On a less positive note, the majority of respondents in Kenya (63%) said they did not have spare cash, a decrease from the second quarter. Among those who did claim discretionary funds, saving continued to be a priority for the majority with 87% planning to put money into savings. Discretionary spending intentions for home improvement projects were the second-biggest priority at 81%, while 73% said they would invest in shares of stocks/mutual funds.

Nigeria and Ghana

West Africa seems to be wavering when it comes to the consumer confidence levels. Nielsen West Africa MD Lampe Omoyele says; “The confidence score in Nigeria, while still overwhelmingly positive, is likely a reflection of the more recent moderate economic outlook driven by currency devaluation, declining oil prices, food inflation, and dwindling consumer disposable income. This has led to reprioritisation of where consumers spend money, with a greater focus on staple foods and basic necessities and saving any leftover Naira for a rainy day.”

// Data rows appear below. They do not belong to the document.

Simulation summary

Q: What does r2SCAN+rVV10 give for BaH2I (space group Fmmm)?
A: The electron occupation of the 5p subshell per barium atom is 6.0, the occupied Ba 5p band center relative to the valence band maximum is -11.98 eV, the electron occupation of the 1s subshell per hydrogen atom is 1.3, the occupied H 1s band center relative to the valence band maximum is -2.81 eV, the electron occupation of the 5p subshell per iodine atom is 5.7 and the occupied I 5p band center relative to the valence band maximum is -1.66 eV.

Task: estimate the r2SCAN+U shifted to the HSE06 gap result for Mg2Co3O8 (space group P-1).
Answer: n∞ 2.57, electronic contribution to the dielectric constant 6.60, optical constant n at 589 nm 2.89, Δn (long-wavelength limit) 0.359, refractive-index anisotropy at 589 nm 0.563 and threshold energy for direct absorption of 1 per micrometer 2.55 eV

Task: estimate the DFT (r2SCAN) result for Pd5Pt4Si4 (space group I4/m).
Answer: optical reflectivity R at 450 nm 49 %, optical reflectivity R at 550 nm 55 %, optical reflectivity R at 633 nm 56 % and optical reflectivity R at 650 nm 57 %

Task: estimate the DFT (r2SCAN) result for GdMo4C4 (space group I4/m).
Answer: net magnetization 0.00 Bohr magnetons per atom

Task: estimate the DFT (r2SCAN) result for Co3MnN (space group Pm-3m).
Answer: optical reflectivity R at 450 nm 53 %, optical reflectivity R at 550 nm 48 %, optical reflectivity R at 633 nm 46 % and optical reflectivity R at 650 nm 47 %

Task: estimate the DFT (r2SCAN) result for Ga4Pd3PtSr2 (space group P-4m2).
Answer: enthalpy of formation -0.79 eV/atom

Task: estimate the DFT (r2SCAN) result for Al2CHf3Ni (space group Fd-3m).
Answer: shear modulus μ 119 GPa, E 288 GPa, Poisson's ratio (μ) 0.21, ρ 10.2 g/cm^3, incompressibility K 166 GPa and elastic anisotropy (universal index) 0.01

Task: estimate the r2SCAN+rVV10 result for Br6KRe (space group C2/c).
Answer: avg. Bader vol. (K) 20.2 Å^3, avg. Bader vol. (Re) 14.3 Å^3 and avg. Bader vol. (Br) 34.7 Å^3

Q: What does DFT (r2SCAN) give for GdO8V2Y (space group I-4m2)?
A: The V/N is 13.5 Å3/atom.

Q: What does r2SCAN shifted to the HSE06 gap give for ordered SrCd0.5Zn0.5OS (space group P3m1)?
A: The n∞ is 2.08, the electronic contribution to the dielectric constant is 4.33, the optical constant n at 589 nm is 2.16, the Δn (long-wavelength limit) is 0.090, the refractive-index anisotropy at 589 nm is 0.109 and the Abbe no. is 18.

Task: estimate the DFT (r2SCAN) result for La2Rh4Sb3Zr (space group P-4m2).
Answer: electron occupation of the 4d subshell per rhodium atom 8.4, normalized first moment of the occupied Rh 4d projected density of states about EF -2.70 eV, electron occupation of the 5s subshell per antimony atom 1.5, normalized first moment of the occupied Sb 5s projected density of states about EF -10.29 eV, electron occupation of the 5p subshell per antimony atom 3.4 and normalized first moment of the occupied Sb 5p projected density of states about EF -3.78 eV

Q: What does DFT (r2SCAN) give for AlFe14Zn (space group P4/mmm)?
A: The V/N is 11.9 Å3/atom.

The outlook for employment increased in Ghana, rising three percentage points from the second quarter, with 40% of respondents saying they viewed their job prospects as Excellent or Good in the next 12-months. Likewise, sentiment for personal finances and immediate spending intentions also increased with 67% of Ghanaians believing the state of their personal finances were good or excellent, up four percentage points from the previous quarter. Key factors driving this behaviour include: Stable fuel prices, an improvement in power supply and the Cedi having gained against the US Dollar ? (from 3.9 GHC to 1 USD to 3.1GHC to 1 USD).

Conversely, sentiment declined in Nigeria with favourable spending intentions decreasing eight percentage points to 48% in the third quarter, although 71% say they consider their job prospects over the next 12-months as excellent or good, this declined by 2 percentage points.

The majority of respondents in both countries said they did not have spare cash; namely 68% in Ghana and 60% in Nigeria, levels that decreased in Ghana but increased in Nigeria from the second quarter. Among those who did claim discretionary funds, saving continued to be a priority for the majority, with 77% in Ghana and 80% in Nigeria planning to put money into savings.

Discretionary spending intentions for home improvement projects were the second biggest priority with 64% of Ghanaians and 70% of Nigerians citing this as important, while 49% of Ghanaians and 54% of Nigerians said they would invest in shares of stock/mutual funds.

South Africa

Nielsen MD Southern Africa Craig Henry comments; “In South Africa, the five point decline in confidence to 82 was not a surprise, as interest rates increased early in the quarter and the value of the Rand against the U.S. dollar took a steep drop. Recessionary sentiment also increased eight percentage points in the third quarter, as 81% of South African respondents believed their country was in a recession.”

Global outlook

Further afield, global consumer confidence increased three index points in the third quarter to 99, the highest level since 2006. Optimistic sentiment for job prospects, personal finances and spending intentions increased in nearly half (48%) of all measured markets, but uneven growth continues around the world as confidence stabilises or grows in many advanced economies and declines in many emerging markets.